The right-leaning press was of one voice this morning on the subject of televised debates between the party leaders: their preferred candidate Theresa May need not trouble herself with such trivialities. The 180 degree U-Turn since the time when they were baying for Pa Broon to face Young Dave, only to see Nick Clegg hijack the whole shebang, has been executed for one good reason: our Prime Minister is not up to that particular job.
Ms May is not a natural performer in any kind of debate situation: the contrast with Mrs T in her pomp could not be more stark, and for the Tories more worrying. No Prime Minister since the end of the Thatcher premiership has had such total mastery of Prime Minister’s Questions (Young Dave was an assured presence at the dispatch box, but he could never achieve Mrs T’s command of every last fact, every last detail).
Those not yet up to speed on how bad a debate performer Theresa May really is should have been looking in on Prime Minister’s Questions earlier today: once again, she failed miserably to effectively answer Jeremy Corbyn - far less see him off - and was then felled by a haymaker of a back-bench question that any of her predecessors would have seen coming. It was not a good way to start a General Election campaign.
Jezza concentrated on trust: fine by him to call a snap election, but the PM had responded time and again to questions on the issue by stating unequivocally that there was not going to be one. She was “a Prime Minister who promised there wouldn’t be one, a Prime Minister who cannot be trusted”. She had promised, and broken that promise. Therefore she could not be trusted. And there was worse to come.

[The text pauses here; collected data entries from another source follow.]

Relaxed structures: Pmc21 AlGaN2(010) [wurtzite (10-10)] on Pnma SrIn2O4(101)

3 cells of AlGaN2(010) on 1 of SrIn2O4(101), with [100] along [010]; the film is strained by +4.2% and −0.8% in the plane and −1.2% along its normal. The learned potential PET-MAD placed the film on the substrate, for up to three pairs of terminations. DFT then relaxed up to 6 Å on each side of the interface, with the rest of the substrate held and the rest of the film rigid, and the same atoms of each slab alone.

The interface (24 Al, 24 Ga, 24 In, 48 N, 48 O and 12 Sr atoms), relaxed in r2SCAN+rVV10:
180
Lattice="3.2748 0 0 0 15.1403 0 0 0 57.6" pbc="T T F"
O 0.818 3.877 6.911
O 0.825 7.509 7.129
In 2.455 2.567 7.442
Sr 2.459 5.76 7.547
O 0.818 1.218 8.036
In 0.818 8.893 8.482
O 0.819 10.996 8.855
In 2.457 12.253 9.442
O 2.456 3.165 9.501
O 0.819 5.913 9.703
Sr 2.456 0.645 9.849
O 2.456 8.71 9.89
O 0.819 13.625 9.885
In 0.819 3.832 10.604
In 2.457 6.667 10.94
Sr 0.819 9.859 11.536
O 2.456 11.816 11.53
O 0.818 1.869 11.733
O 2.457 4.697 11.876
O 0.819 7.322 12.205
In 0.819 13.227 12.171
O 2.456 14.523 12.55
In 2.456 1.473 13.142
O 2.456 9.432 13.333
Sr 0.819 4.97 13.724
In 0.819 8.151 14.187
O 0.819 12.355 14.199
O 0.819 0.831 14.541
O 2.456 3.172 14.451
O 2.456 6.787 14.792
In 2.456 10.992 14.805
Sr 2.456 14.173 15.268
O 0.819 9.711 15.659
In 0.819 2.53 15.85
O 0.819 4.62 16.441
In 2.456 5.968 16.832
O 2.456 11.904 16.776
O 0.819 14.543 17.169
O 2.456 2.146 17.292
O 0.819 7.339 17.482
Sr 2.456 9.276 17.549
In 0.819 12.502 18.046
In 2.456 0.26 18.422
Sr 0.819 3.486 18.919
O 2.456 5.423 18.985
O 0.819 10.616 19.176
O 2.456 13.36 19.298
In 0.819 6.794 19.636
O 0.819 0.858 19.692
O 2.456 8.142 20.026
In 2.456 10.232 20.618
O 2.456 3.051 20.809
Sr 0.819 13.729 21.2
In 0.819 1.77 21.663
O 0.819 5.974 21.676
O 2.456 11.931 21.927
O 0.819 9.59 22.017
O 2.456 0.406 22.268
In 2.456 4.611 22.281
Sr 2.456 7.792 22.744
O 0.819 3.33 23.135
In 0.819 11.289 23.326
O 0.803 13.392 23.948
O 2.472 5.516 24.25
In 2.436 14.728 24.288
O 0.847 8.097 24.693
O 2.455 10.89 24.732
O 0.794 0.963 24.915
Sr 2.448 2.915 24.954
In 0.847 6.081 25.555
In 2.487 8.987 25.946
Sr 0.741 12.248 26.398
O 0.791 4.105 26.522
O 2.418 14.287 26.522
O 2.539 6.811 26.896
In 0.774 0.516 27.023
O 0.847 9.646 27.095
O 2.405 1.764 27.489
In 2.324 3.798 28.021
O 2.299 11.814 28.226
Sr 1.107 7.243 28.872
In 0.656 10.748 29.031
O 0.645 4.269 29.253
O 2.878 8.941 29.565
N 0.3 1.142 31.191
Ga 0.332 4.404 31.159
N 0.22 6.305 31.24
N 0.328 11.169 31.199
Ga 0.108 9.222 31.373
Ga 0.296 14.479 31.417
Al 1.938 1.753 31.896
N 1.962 3.652 31.963
Al 1.951 11.753 31.965
N 1.935 13.661 32.015
Al 1.86 6.751 32.075
N 1.762 8.629 32.181
N 1.921 1.105 33.762
Al 1.925 4.229 33.799
N 1.917 11.196 33.803
Al 1.921 14.361 33.845
N 1.887 6.114 33.855
Al 1.849 9.3 33.904
N 0.285 3.675 34.633
N 0.281 13.785 34.634
Ga 0.281 1.72 34.665
Ga 0.25 6.753 34.701
N 0.217 8.731 34.686
Ga 0.276 11.815 34.686
Ga 0.265 4.25 36.518
Ga 0.265 9.297 36.518
Ga 0.265 14.344 36.518
N 0.266 1.168 36.566
N 0.266 6.215 36.566
N 0.266 11.262 36.566
Al 1.903 1.734 37.391
N 1.902 3.633 37.411
Al 1.903 6.781 37.391
N 1.902 8.679 37.411
Al 1.903 11.827 37.391
N 1.902 13.726 37.411
N 1.903 1.108 39.17
Al 1.902 4.256 39.191
N 1.903 6.155 39.17
Al 1.902 9.303 39.191
N 1.903 11.202 39.17
Al 1.902 14.35 39.191
N 0.265 3.69 40.016
N 0.265 8.737 40.016
N 0.265 13.784 40.016
Ga 0.266 1.726 40.064
Ga 0.266 6.772 40.064
Ga 0.266 11.819 40.064
N 0.266 1.168 41.938
Ga 0.265 4.25 41.889
N 0.266 6.215 41.938
Ga 0.265 9.297 41.889
N 0.266 11.262 41.938
Ga 0.265 14.344 41.889
Al 1.903 1.734 42.762
N 1.902 3.633 42.782
Al 1.903 6.781 42.762
N 1.902 8.679 42.782
Al 1.903 11.827 42.762
N 1.902 13.726 42.782
N 1.903 1.108 44.541
N 1.903 6.155 44.541
N 1.903 11.202 44.541
Al 1.902 4.256 44.563
Al 1.902 9.303 44.563
Al 1.902 14.35 44.563
Ga 0.266 1.726 45.436
N 0.265 3.69 45.387
Ga 0.266 6.772 45.436
N 0.265 8.737 45.387
Ga 0.266 11.819 45.436
N 0.265 13.784 45.387
N 0.265 1.159 47.309
Ga 0.264 4.231 47.269
N 0.265 6.206 47.309
Ga 0.264 9.278 47.269
N 0.265 11.252 47.309
Ga 0.264 14.325 47.269
Al 1.902 1.736 48.082
N 1.902 3.624 48.142
Al 1.902 6.783 48.082
N 1.902 8.671 48.142
Al 1.902 11.83 48.082
N 1.902 13.718 48.142
N 1.901 1.084 49.913
N 1.901 6.13 49.913
N 1.901 11.177 49.913
Al 1.903 4.234 49.993
Al 1.903 9.281 49.993
Al 1.903 14.328 49.993
Ga 0.263 1.879 50.513
Ga 0.263 6.926 50.513
Ga 0.263 11.973 50.513
N 0.265 3.688 50.688
N 0.265 8.734 50.688
N 0.265 13.781 50.688

The strained slab of Pmc21 AlGaN2(010) [wurtzite (10-10)] alone (24 Al, 24 Ga and 48 N atoms), relaxed in r2SCAN+rVV10:
96
Lattice="3.2748 0 0 0 15.1403 0 0 0 33.6" pbc="T T F"
N 0.267 1.153 7.092
N 0.267 6.2 7.092
N 0.267 11.247 7.092
Ga 0.267 4.393 7.256
Ga 0.267 9.44 7.255
Ga 0.267 14.486 7.256
Al 1.904 1.702 7.779
Al 1.904 6.749 7.779
Al 1.904 11.796 7.779
N 1.904 3.6 7.864
N 1.904 8.646 7.863
N 1.904 13.693 7.863
N 1.904 1.102 9.639
N 1.904 6.149 9.639
N 1.904 11.196 9.639
Al 1.904 4.263 9.688
Al 1.904 9.309 9.688
Al 1.904 14.356 9.688
Ga 0.267 1.716 10.505
N 0.267 3.689 10.469
Ga 0.267 6.763 10.505
N 0.267 8.735 10.469
Ga 0.267 11.81 10.505
N 0.267 13.782 10.469
Ga 0.267 4.256 12.342
Ga 0.267 9.303 12.342
Ga 0.267 14.349 12.342
N 0.267 1.174 12.39
N 0.267 6.221 12.39
N 0.267 11.268 12.39
Al 1.905 1.74 13.215
N 1.904 3.639 13.235
Al 1.905 6.787 13.215
N 1.904 8.685 13.235
Al 1.905 11.833 13.215
N 1.904 13.732 13.235
N 1.905 1.114 14.994
Al 1.904 4.262 15.015
N 1.905 6.161 14.994
Al 1.904 9.309 15.015
N 1.905 11.208 14.994
Al 1.904 14.356 15.015
N 0.266 3.696 15.84
N 0.266 8.743 15.84
N 0.266 13.79 15.84
Ga 0.267 1.732 15.888
Ga 0.267 6.778 15.888
Ga 0.267 11.825 15.888
Ga 0.267 4.256 17.713
Ga 0.267 9.303 17.713
Ga 0.267 14.349 17.713
N 0.267 1.174 17.762
N 0.267 6.221 17.762
N 0.267 11.268 17.762
Al 1.905 1.74 18.586
N 1.904 3.639 18.607
Al 1.905 6.787 18.586
N 1.904 8.685 18.607
Al 1.905 11.833 18.586
N 1.904 13.732 18.607
N 1.905 1.114 20.365
Al 1.904 4.262 20.387
N 1.905 6.161 20.365
Al 1.904 9.309 20.387
N 1.905 11.208 20.365
Al 1.904 14.356 20.387
N 0.266 3.696 21.211
N 0.266 8.743 21.211
N 0.266 13.79 21.211
Ga 0.267 1.732 21.26
Ga 0.267 6.778 21.26
Ga 0.267 11.825 21.26
N 0.266 1.165 23.133
Ga 0.266 4.237 23.093
N 0.266 6.212 23.133
Ga 0.266 9.284 23.093
N 0.266 11.258 23.133
Ga 0.266 14.331 23.093
Al 1.904 1.742 23.906
Al 1.904 6.789 23.906
Al 1.904 11.836 23.906
N 1.903 3.63 23.967
N 1.903 8.677 23.967
N 1.903 13.724 23.967
N 1.902 1.089 25.737
N 1.902 6.136 25.737
N 1.902 11.183 25.737
Al 1.904 4.24 25.817
Al 1.904 9.287 25.817
Al 1.904 14.334 25.817
Ga 0.264 1.885 26.337
Ga 0.264 6.932 26.337
Ga 0.264 11.979 26.337
N 0.266 3.693 26.512
N 0.266 8.74 26.512
N 0.266 13.787 26.512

Dennis Skinner - still able to muster a formidable Commons presence - asked Ms May for a guarantee that all those Tories in the frame for election expense charges should not be allowed to stand as candidates. To allow them to do so would make this, he claimed, the most squalid campaign in his lifetime. She had the opportunity to take action to clean up her own Augean Stables. She did not: all of those involved would be free to stand again.
Is your name Theresa May? I want a word with you
But it was the intervention of former minister Yvette Cooper that floored the Prime Minister. Her attack was direct and to the point (moreso than Corbyn): “The prime minister yesterday said she was calling an election because parliament was blocking Brexit. But three quarters of MPs and two thirds of the Lords voted for article 50. So that’s not true, is it?” she started, and then swiftly followed through.

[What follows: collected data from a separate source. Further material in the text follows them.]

Relaxed point defects in GaSb (F-43m)

Each is one defect in a periodic cell, named by the atoms that it adds and removes. Nearby atoms may have rearranged, and its site needn't be the most stable one. Unless it was free, the lattice is the bulk crystal's, which may come from another functional.

Ca in place of one Ga atom (CaGa26Sb27, charge -1), relaxed in r2SCAN+rVV10:
54
Lattice="9.1553 0 -9.1553 0 9.1553 -9.1553 9.1553 9.1553 0" pbc="T T T"
Ga 12.047 12.052 -18.282
Ga 15.203 15.207 -18.071
Sb 10.319 10.391 -17.15
Sb 13.611 13.607 -16.791
Sb 16.817 16.838 -16.644
Ga 12.032 9.265 -15.433
Ga 9.187 12.055 -15.419
Ga 12.203 15.227 -15.259
Ga 9.141 6.103 -15.19
Ga 6.095 9.147 -15.182
Ga 15.246 12.209 -15.245
Sb 13.634 10.668 -13.831
Sb 10.672 13.609 -13.849
Sb 10.704 7.674 -13.737
Sb 7.645 10.719 -13.715
Sb 16.784 13.716 -13.71
Sb 13.729 16.76 -13.729
Ga 9.402 15.215 -12.254
Ga 9.173 3.112 -12.167
Ga 6.121 6.105 -12.188
Ga 12.254 6.188 -12.181
Ga 3.127 9.152 -12.204
Ga 9.17 9.173 -12.196
Ga 15.267 9.452 -12.203
Ga 12.222 12.211 -12.219
Ga 6.146 12.266 -12.173
Sb 10.737 4.633 -10.665
Sb 7.645 7.646 -10.666
Sb 4.605 10.724 -10.665
Sb 10.705 10.698 -10.66
Sb 13.755 13.717 -10.678
Sb 13.797 7.691 -10.63
Sb 7.684 13.777 -10.627
Sb 10.821 16.847 -10.63
Sb 16.94 10.794 -10.52
Ga 3.122 6.103 -9.16
Ga 6.139 3.111 -9.132
Ga 9.176 6.12 -9.135
Ga 6.118 9.174 -9.139
Ga 12.25 9.205 -9.101
Ga 9.211 12.229 -9.101
Sb 7.646 4.633 -7.574
Sb 4.577 7.679 -7.602
Sb 10.704 7.657 -7.607
Sb 7.654 10.699 -7.605
Sb 13.784 10.727 -7.579
Sb 10.716 13.792 -7.591
Ga 3.083 3.095 -6.067
Ga 6.133 6.189 -6.055
Ga 9.214 9.207 -6.06
Sb 4.615 4.641 -4.542
Sb 7.686 7.691 -4.514
Sb 10.729 10.728 -4.519
Ca 7.895 7.839 -1.257

Ca in place of one Ga atom (CaGa26Sb27, charge +1), loosely relaxed in r2SCAN+rVV10:
54
Lattice="9.1553 0 -9.1553 0 9.1553 -9.1553 9.1553 9.1553 0" pbc="T T T"
Ga 12.061 12.063 -18.306
Sb 10.467 10.4 -16.991
Sb 13.616 13.594 -16.813
Sb 16.19 16.637 -16.212
Ga 9.169 12.077 -15.397
Ga 12.157 9.25 -15.315
Ga 15.233 12.216 -15.245
Ga 9.046 6.144 -15.092
Sb 10.657 13.611 -13.839
Sb 13.745 16.667 -13.77
Sb 10.68 7.688 -13.718
Sb 13.725 10.661 -13.74
Sb 7.658 10.803 -13.619
Sb 16.793 13.6 -13.631
Ga 6.152 6.057 -12.162
Ga 12.178 6.134 -12.194
Ga 9.148 9.163 -12.173
Ga 15.295 9.246 -12.168
Ga 12.221 12.217 -12.235
Ga 18.291 12.07 -12.084
Sb 11.214 16.677 -11.229
Sb 10.677 4.548 -10.695
Sb 7.645 7.621 -10.666
Sb 13.702 7.681 -10.692
Sb 10.663 10.741 -10.684
Sb 4.694 10.796 -10.656
Sb 13.823 13.618 -10.679
Sb 7.708 13.957 -10.602
Sb 16.962 10.417 -10.495
Ga 3.205 6.153 -9.258
Ga 9.147 6.047 -9.163
Ga 6.143 9.166 -9.158
Ga 12.154 9.162 -9.168
Ga 15.377 12.091 -9.186
Ga 9.149 12.266 -9.156
Ca 9.101 16.997 -9.171
Ga 15.085 6.128 -9.072
Sb 10.651 7.619 -7.66
Sb 13.589 10.818 -7.688
Sb 10.581 13.976 -7.724
Sb 7.617 4.551 -7.631
Sb 4.6 7.686 -7.629
Sb 7.634 10.735 -7.637
Ga 2.969 3.288 -6.179
Ga 12.145 6.045 -6.17
Ga 6.122 6.137 -6.126
Ga 9.153 9.161 -6.145
Ga 5.906 0.403 -5.94
Sb 10.65 10.798 -4.706
Sb 4.568 4.666 -4.587
Sb 7.622 7.682 -4.601
Ga 3.254 0.358 -3.262
Ga 9.249 6.142 -3.211
Ga 6.16 3.274 -2.994

Ca in place of one Ga atom (CaGa26Sb27, atomic moments summing to 0.6 μB), loosely relaxed in r2SCAN+rVV10:
54
Lattice="9.1553 0 -9.1553 0 9.1553 -9.1553 9.1553 9.1553 0" pbc="T T T"
Sb 10.461 10.468 -16.95
Sb 13.595 13.601 -16.849
Sb 16.068 16.209 -16.074
Ga 12.167 9.262 -15.329
Ga 15.252 12.249 -15.273
Ga 9.195 6.059 -15.15
Sb 13.733 10.696 -13.77
Sb 10.688 13.703 -13.82
Sb 13.755 16.805 -13.778
Sb 10.702 7.685 -13.739
Sb 7.675 10.774 -13.697
Sb 16.833 13.625 -13.644
Ga 6.14 6.112 -12.233
Ga 12.198 6.125 -12.207
Ga 9.154 9.172 -12.203
Ga 15.298 9.273 -12.197
Ga 12.225 12.241 -12.248
Ga 18.301 12.099 -12.097
Sb 10.929 16.795 -10.913
Sb 10.68 4.577 -10.689
Sb 7.638 7.642 -10.687
Sb 13.731 7.684 -10.711
Sb 4.623 10.75 -10.689
Sb 10.692 10.723 -10.708
Sb 13.801 13.708 -10.725
Sb 7.701 13.844 -10.688
Sb 16.894 10.534 -10.518
Ga 3.16 6.152 -9.251
Ga 12.055 2.908 -9.161
Ga 6.174 3.044 -9.215
Ga 15.115 6.035 -9.193
Ga 9.156 6.103 -9.163
Ga 6.126 9.187 -9.173
Ga 12.195 9.177 -9.168
Ga 9.169 12.242 -9.173
Ca 8.783 17.233 -8.946
Sb 10.676 7.65 -7.652
Sb 13.684 10.785 -7.693
Sb 10.688 13.847 -7.717
Sb 7.629 4.591 -7.634
Sb 4.593 7.685 -7.643
Sb 7.642 10.728 -7.649
Ga 9.206 3.007 -6.204
Ga 12.208 6.105 -6.15
Ga 6.062 0.242 -6.081
Ga 3.035 3.171 -6.138
Ga 6.129 6.167 -6.123
Ga 9.169 9.191 -6.128
Sb 4.59 4.649 -4.598
Sb 7.643 7.69 -4.588
Sb 10.685 10.753 -4.628
Ga 3.163 0.155 -3.169
Ga 9.253 6.158 -3.148
Ga 6.129 3.167 -3.043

“And a month ago she told her official spokesman to rule out an early general election and that wasn’t true either, was it? She wants us to believe she is a woman of her word. Isn’t the truth that we can’t believe a single word she says?”
When Jezza fired back at Ms May’s boasts on her Government’s performance “If she's so proud of her record, why won't she debate it?”, it was all too clear why. Theresa May will be propped up by a compliant and corrupt press, shielded from anything her team cannot control, and will not venture anywhere near an actual debate.
As Labour and especially Ms Cooper showed today, that is because our Prime Minister is not up to it. As a result, she is, as Mrs T might have put it, frit.